No Micro USB-A port?
My dad just bought a new ebike which was advertized as being able to charge phones. On checking the day before leaving on a multi-day trip, he found out the port was Micro USB A. Whenever you search for that the first links immediately say “Ebike phone charge cable”, but ordering online took tpo long. Yet several consumer electronics stores said USB Micro A doesn’t exist.
Turns out that the “not included” cable was included anyway.
I have never, ever seen a micro-A plug, even though they are defined in the standard. Every case of a usb peripheral with a micro plug has just used the micro-B instead. (I have seen mini-A, but back when those were current, almost nothing did usb host that couldn’t just use full-size sockets anyway, apart from my old linux palmtop.)
Me neither, so it has become a semi-propietary cable – althoug the chinese and bicycle dealers now sell off-brand cables.
My ex-girlfriend had a webcam that had a mini-A-female connector (on the device), which I also have never seen elsewhere (and I think A-plugs are only meant for PC’s and charging devices, not for “slave” devices)
I still have a couple devices(junk drawer) that use those. It was so rare I had not even considered it might be part of the standard.
I think they’re used with really old otg stuff too, like I think the older Jetson Tegra dev boards have a mini-AB port for this purpose and come with a mini A to full size A adapter.
I was looking for good graphics to print out for USB cable bin labels and one said MicroA is deprecated because everyone used B, and yes, out of nearly 100 mixed cables, zero Micro A.
I have a TI Nspire calculator from around 2011. This has a combo Micro B/A port. It came with a Micro B to Micro A cable. With that you could connect it to another calculator and the one with Micro A connected became the host for programming. Only time I’ve ever seen one too!
I think my single Micro AB cable is what I use in these situations. I didn’t even know what it was until I ran across an old Micro A port device.
Oddly I recall it coming as a standard cable with a Micro B device.
Of course, I don’t think I realized that until I looked it up based on your post!
Great for identifying power only cables
USB requires negotiation to pass more than 100 mA, or measuring the resistance between the D wires to identify a high power charger.
A power-only cable is ironically only able to pull the lowest available power out of the USB port, unless it is paired with a device that will skip the negotiation and pull high current anyways, and a non-standard charger that won’t shut down for over-current. In other words, they’re basically useless.
So why do we have them?
Power-only cables usually connect the D+ and D- together at the device side connector, indicating a charging port.
If the device assumes a charging port because of the cable, but it’s not actually connected to a charging port, trying to draw high current would shut the port down and pop an error message on the PC.
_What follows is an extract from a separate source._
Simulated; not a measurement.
{"formula": "Y4Fe3In16", "space_group": "P4/mmm", "property": "magnetic ground state among collinear orders", "method": {"name": "r²SCAN", "program": "dft", "known_error": "On metals of V to Ni other than oxides and halides in our tests, it told rightly whether a magnet has a net moment or is an antiferromagnet in 82 of 96, made strong magnets' net moments 14% too large on average, and gave moments to 13 of 22 that have no magnetic order. Its competing phases and elements may have used any of our builds. Put on one zero, their energies agreed within 0.13 meV per atom in nine of ten, but about one magnetic run in fifty ended in another state."}, "notes": ["The moments are spins alone, and a site's is that within a sphere whose radius is about 0.4 of its atom's shortest bond.", "A label such as Fe1 counts that element's sites, in the structure's order.", "r²SCAN puts the magnetic metals Cr, Fe and Co too low in energy beside many of their compounds, so one that has been made can seem unstable, most of all where that element is among its competing phases.", "Plain r²SCAN's moments in the antiferromagnetic metals that we tested were about right where the measured ones are large, but 1 to 2 μB too high where those are about 2 μB or less. Plain r²SCAN also gives moments, small or large, to many metals that have no magnetic order."], "caution": "Some of these results are doubtful; see the notes after them.", "structure": {"cell": {"a": 6.59, "c": 12.205}, "sites": [["Y", "4i", 0, 0.5, 0.1912], ["Fe", "1a", 0, 0, 0], ["Fe", "2e", 0, 0.5, 0.5], ["In", "2g", 0, 0, 0.2133], ["In", "2h", 0.5, 0.5, 0.1961], ["In", "4j", 0.2755, 0.2755, 0], ["In", "8r", 0.2513, 0.2513, 0.3796]], "relaxed_in": "r²SCAN", "starting_structure": "a guess, made by putting other elements into a known structure and scaling its cell"}, "values": {"magnetic_order": "antiferromagnetic", "kind_of_order_is_decided_in_this_method": true, "net_moment_μB_per_formula_unit": 0.0, "site_moments_μB": {"Fe1": [2.47, -2.47], "Fe2": [2.59, -2.59]}, "list_of_orders": [{"order": "the ground state's order (spins opposed in all of the Fe2–Fe2 pairs at 4.66 Å and half of the Fe1–Fe2 pairs at 6.94 Å)", "energy_meV_per_magnetic_atom": -75}, {"order": "spins opposed in none of the Fe2–Fe2 pairs at 4.66 Å and all of the Fe1–Fe2 pairs at 6.94 Å", "energy_meV_per_magnetic_atom": -31}, {"order": "spins opposed in half of the Fe2–Fe2 pairs at 4.66 Å and half of the Fe1–Fe2 pairs at 6.94 Å", "energy_meV_per_magnetic_atom": -27}, {"order": "parallel spins", "energy_meV_per_magnetic_atom": 0}]}, "ground_state": {"method": "r²SCAN", "program": "dft", "energy_above_hull_meV_per_atom": 75}, "notes_on_the_results": {"notes": ["By their coarse meshes of k-points, the list's energies can be several meV off.", "Spins are opposed in all of the Fe2–Fe2 pairs at 4.66 Å and in none of the Fe1–Fe1 pairs at 6.59 Å.", "This is the lowest state found from 12 collinear starts. The list's distances and energies, per Fe, are from rougher runs with fewer k-points, on the structure relaxed from parallel spins. With the two compared states relaxed and with the full k-points, this state lies 74 meV per Fe below parallel spins. The list leaves out further states, from −69 up.", "In its magnetic order, a distortion shifts atoms by up to 0.02 Å, which is averaged out in the structure that is given."]}}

The dedicated charging port indicator is less than 200 Ohms between D+ and D-. The “charge only” cables that I’ve seen are open circuit for the data lines – not connected. This should cause the device to fail negotiation and default to the lowest current.
“Why do we have them?” CHEAP…..
It was already on my to-do list to search AliExpress for exactly this. High-end braided cable seemed like the least likely fault in a chain of components, but turned out to be the problem. Need to check them all…
But how would you identify thick from thin cables? With cheap ones the charging current can be low due to savings on copper…
I once had a cheap cable for charging in the car – discharge from running the Navi was faster than the poor charging.
You could possibly try measuring the resistance of the cable? You’d have to know its length too I guess, but I’m assuming cheaper cables have higher resistance per cm.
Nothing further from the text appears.